In running for a seat on the Howard County school board, Elkridge resident Corey Andrews says he understands concerns of students in an area of the county where some residents feel their voices often go unheard.
After all, Andrews is still a student himself.
The Howard High School senior, 17, who once ran unsuccessfully for the board as a student member, is among three Elkridge-area residents in the 14-candidate field vying for three seats in April's primary. He turns 18 before the general election in November, making him eligible to run.
"I'm a little concerned with what's going on with the school board, but I'd rather not be on the sidelines watching," said Andrews, who added that he plans to attend Howard Community College after graduation. "School overcrowding is a big problem, especially in the eastern part of the county."
The other residents from the Elkridge area running for the board are Olga Butler, 35, who is a member of the parent-teacher organization at Long Reach High School in Columbia, where her son attends, and Leslie Kornreich, who lives in Hanover, which is part of the Greater Elkridge community.
Butler, a Wilde Lake High graduate, has spent much of her career working in the human services field with crime, domestic violence and sexual assault victims and now works in private industry. She said it is her first attempt at seeking public office and added that she became interested in school board policy and procedures last year after her son began attending Long Reach.
Kornreich, who ran last year, said that though the current school board field is "crowded," it reflects voter discontent.
"The fact that three people are running from Elkridge gives a sense that we've got issues, people are starting to recognize it and we want people to pay attention to it," Kornreich said.
The three hail from a community where county officials recently completed the sale of land for a 600-seat elementary school on Ducketts Lane that will open next year.
The Ducketts Lane site was chosen after plans to put the school on Coca Cola Drive were dashed amid concerns about, among other things, its proximity to a proposed CSX intermodal rail station.

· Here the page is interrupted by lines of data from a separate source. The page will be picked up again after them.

formula; space group; system; method; reciprocal of the direction-averaged inverse hole effective mass [m_0]
MgCdAt4; I-4; 1 + 1 superlattice; MN15-L; 0.680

Simulation summary

- C11b WSi2 (103)[010] symmetric tilt grain boundary containing interstitial C, 1 solute atom per 1.00 nm²: PBEsol (remark: not checked against measurements) ground-state-site segregation energy from an interstitial site in bulk WSi2 (negative if energetically favourable) -2.69 eV
- interstitial N at the coincidence interface of tetragonal WSi2(110) with Si-terminated 3C-SiC(111), most stable interstitial site, one solute atom per 0.71 nm², matched at 4:9 surface cells, rotated by 0.2°, SiC strained by -1.7% and -2.5%: r²SCAN (remark: not checked against measurements; an idealized interface, with no sites tried inside the SiC) energy change on segregation from an interstitial site in bulk WSi2 (negative if energetically favourable) -4.23 eV
- F interstitial at the coincidence interface between tetragonal WSi2(110) and Ta-terminated TaN(0001) (WC structure), one solute per 0.71 nm² of interface, lattice-matched at 4:9 surface cells with a 0.2° twist, mismatch strain of 3.1% and 2.3% taken up by TaN: PBEsol (remark: not checked against measurements; an idealized interface, with no sites tried inside the TaN) ground-state-site segregation energy from an interstitial site in bulk WSi2 (negative if energetically favourable) -4.19 eV
- tetragonal WSi2(110)/TiN(111) CSL heterointerface (Ti-terminated TiN) with interstitial N, one solute per 0.71 nm² of interface, lattice-matched at 4:9 surface cells with a 0.2° twist, mismatch strain of 1.2% and 0.4% taken up by TiN: PBEsol (remark: not checked against measurements; an idealized interface, with no sites tried inside the TiN) ground-state-site segregation energy from an interstitial site in bulk WSi2 (negative if energetically favourable) -3.62 eV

At the HSE level, Pt2CoNiGa2 in P-1, no. 2 (remark: doubtful: it includes the strain energy of another functional's geometry) shows an energy of mixing from PtNiGa and PtCoGa in the C2/m structure of -26.38 meV/atom.
According to HSE, Pt4CoNi3Ga4 in P-1, no. 2 (remark: doubtful: it includes the strain energy of another functional's geometry) has an energy of mixing from PtNiGa and PtCoGa in the C2/m structure of -44.10 meV/atom.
{"formula": "In(110)/Sr4As2O(001) junction", "xc": "r2SCAN+rVV10", "remark": "this method failed a lab check: work of separation", "work of separation [J/m²]": 0.826}
{"formula": "VH2(110)/BAs(110) junction", "xc": "r2SCAN+rVV10", "shortest distance across [Å]": 1.83, "interface dipole [eV]": -1.22}
{"formula": "MnSb2Te4 in bilayer form", "xc": "r2SCAN+rVV10", "normal stiffness [GPa/nm]": 31.2, "shear stiffness [GPa/nm]": 15.1, "gap between the layers' outermost nuclei [Å]": 3.08}
{"formula": "monoclinic MoTe2(001)/LiCl(100) junction", "xc": "r2SCAN+rVV10", "remark": "this method failed a lab check: work of separation", "work of separation [J/m²]": 0.218}
{"formula": "BaSe(100)/trigonal GeO2(10-11) junction", "xc": "r2SCAN+rVV10", "shortest distance across [Å]": 2.33}
{"formula": "TaOs4Al3", "sg": "P4/mmm", "case": "partner: MgO(001)", "xc": "DFT-r2SCAN", "work of adhesion to MgO(001) by r2SCAN [J/m²]": 2.35}
{"formula": "Zn5Si2O8(O2)", "sg": "P42/ncm", "xc": "DFT-r2SCAN", "formation energy [eV per atom]": -1.95}
{"formula": "cubic ZnS(110)/CoF2(100) junction", "xc": "r2SCAN+rVV10", "work of separation [J/m²]": 0.710, "shortest distance across [Å]": 1.92, "interface dipole [eV]": -0.264}
{"formula": "PbGeO3/NaSbO3 on La0.5Y0.5AlO3(001)", "xc": "a dielectric-dependent hybrid + spin-orbit coupling", "remark": "this method failed a lab check: barrier for electrons", "electron barrier from the first layer into the second [eV]": 1.17}
{"formula": "cubic ZnS(111)A/ε-GaSe(0001) junction", "xc": "r2SCAN+rVV10", "work of separation [J/m²]": 0.377, "shortest distance across [Å]": 2.97, "interface dipole [eV]": 0.599}
{"formula": "Sb3Hf on amorphous ZrO2", "xc": "DFT-r2SCAN", "remark": "a learned potential made the glass", "work function of the parted electrode [eV]": 4.05, "unrelaxed work of separation [J/m²]": 1.36}
{"formula": "amorphous Al2O3 with a BePt metal gate", "xc": "DFT-r2SCAN", "remark": "a learned potential made the glass", "work function of the parted electrode [eV]": 4.38, "unrelaxed work of separation [J/m²]": 2.21}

Calculated properties

compound, symmetry, system, theory, calculated electronic band gap [eV]
Ba2CaMgC4O12, Pm, -, RS-DDH, 8.39
Y2Sc2AlN5, R3m, +1% uniaxial strain along [1-100], r2SCAN meta-GGA, 0.53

Calculated properties

[DFT (PBEsol)] VMgSbO₆ in Cm, monoclinic (remark: doubtful: the cell and its end members may not have kept one structure): energy of mixing from MgV2O6 and MgSb2O6 in the C2/m structure = 21.39 meV/atom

- monoclinic MnCo3B4 (Pm, no. 6): r²SCAN+DMFT at 600 K with a fixed double counting (remark: with mostly assumed scattering) κe(600 K) from paramagnetic DMFT 9.4 W m⁻¹ K⁻¹
- cubic Os (osmium) (Fm-3m, no. 225): r²SCAN+DMFT at 600 K with a fixed double counting (remark: with mostly assumed scattering) κe(600 K) from paramagnetic DMFT 220.4 W m⁻¹ K⁻¹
Simulation summary

- ordered HgS<sub>0.75</sub>Se<sub>0.25</sub> (space group P3m1, trigonal), point defect Te<sub>Se</sub> (site 2 of 2), 1 in 6: SevenNet-0 (machine-learned potential) energy of substitution 0.16 eV
- palladium tin arsenide Pd<sub>8</sub>SnAs<sub>2</sub> (space group P-1, triclinic), point defect Cd<sub>Pd</sub> (13-fold site), 1 in 24: vdW-DF2 (remark: doubtful: it includes the strain energy of another functional's geometry) energy of substitution -0.29 eV
- copper zinc oxide Cu<sub>6</sub>ZnO<sub>8</sub> (space group I4/mmm, tetragonal), point defect Se<sub>O</sub>, 1 in 16: SevenNet-0 (machine-learned potential) energy of substitution 2.13 eV
- Mg-Ga compound Mg<sub>3</sub>Ga (space group Pmmn, orthorhombic), point defect Hg<sub>Ga</sub>, 1 in 8: rev-vdW-DF2 (remark: doubtful: it includes the strain energy of another functional's geometry) energy of substitution -0.34 eV
- ZrHfCN (space group P4mm, tetragonal), point defect Nb<sub>Zr</sub> (next to 2 C and 4 N), 1 in 12: PET-OMAD-S (machine-learned potential) energy of substitution 1.31 eV
- AlB2-type ScB<sub>2</sub> (space group P6/mmm, hexagonal), point defect Ba<sub>Sc</sub>, 1 in 8: AM05 (remark: doubtful: it includes the strain energy of another functional's geometry) energy of substitution 7.30 eV
- indium gallium aluminum arsenide InGa<sub>5</sub>AlAs<sub>7</sub> (space group Cm, monoclinic), point defect S<sub>As</sub> (site 7 of 7), 1 in 21: DFT-LDA (remark: doubtful: it includes the strain energy of another functional's geometry) energy of substitution 0.11 eV
- niobium tin sulfide Nb<sub>3</sub>SnS<sub>6</sub> (space group P6<sub>3</sub>22, hexagonal), point defect Ta<sub>Nb</sub> (site 2 of 2), 1 in 12: GGA-PBEsol energy of substitution 0.11 eV
- gallium aluminum antimonide Ga<sub>5</sub>Al<sub>2</sub>Sb<sub>7</sub> (space group Cm, monoclinic), point defect In<sub>Ga</sub> (site 5 of 5), 1 in 15: HSE06 hybrid DFT energy of substitution 0.14 eV
- MoSi2-type AlAu<sub>2</sub>, point defect Ga<sub>Al</sub>, 1 in 16: GGA-PBEsol energy of substitution 0.75 eV
- Be2SnSiAs4 (space group I-4), Ga substituting for Be (site 2 of 2), 1 in 10: r²SCAN+SOC (remark: doubtful: it includes the strain energy of another functional's geometry) energy of substitution 0.93 eV
- ZrHfSe<sub>2</sub>Te<sub>2</sub> (space group P3m1, trigonal), point defect Sc<sub>Zr</sub> (site 1 of 2), 1 in 6: PET-OMAD-S (machine-learned potential) (remark: doubtful: it includes the strain energy of another functional's geometry) energy of substitution -0.26 eV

During the process, Elkridge parents argued that their concerns are often not heard by a board with no members from their community. Late last year, County Executive Ken Ulman created a school commission to examine changing the school board to a hybrid model after concern by some residents over lack of racial and geographic diversity on the board. A bill was introduced in the General Assembly to change the makeup, but it was ultimately dropped.
Both Butler and Andrews say that they can relate to the concerns of parents in the community.
"It's one of those things where in my neighborhood I realize how many buses it takes to pick up students to go to one school, how far some buses pick up students to go to Long Reach High School," said Butler. "Because I see that every day, I can understand the frustration of people in Elkridge about many on the board who don't see that.
"Having some representation on the board, whether it be from Elkridge, Columbia, Western Howard County, North Laurel, it's all part of the county, but it does bring to the table the different and diverse issues that affect those different parts of the county."
Butler said she believes that among the board's priorities should be "building healthy relationships."
"We can successfully do that within the board, within the school system and it trickles down to our teachers, our parents and our students," she said.
Andrews said that he believes the board would be better served with representation from various parts of the county. "I don't think there is a good representative for Elkridge on the board," he said. "I think that at all levels Elkridge hasn't gotten the same treatment as the rest of the county has. I think if you just look at Route 1 compared to Columbia and Ellicott City, you see that it really hasn't gotten the same attention."
Andrews said that as a student he also can shed light on an issue he said he rarely hears mentioned among school system officials: behavior and discipline in schools.
"This is where I think I bring a younger perspective," he said. "Behavior and discipline is so bad in schools, even here in Howard County, that every day it interferes with instructional time. I think the way to deal with is at a very young age instill values like respect and honesty in students.
"The way the school system deals with it now is to put police officers in the schools, and I don't think that's a solution. I think it's a temporary Band-Aid for a big issue."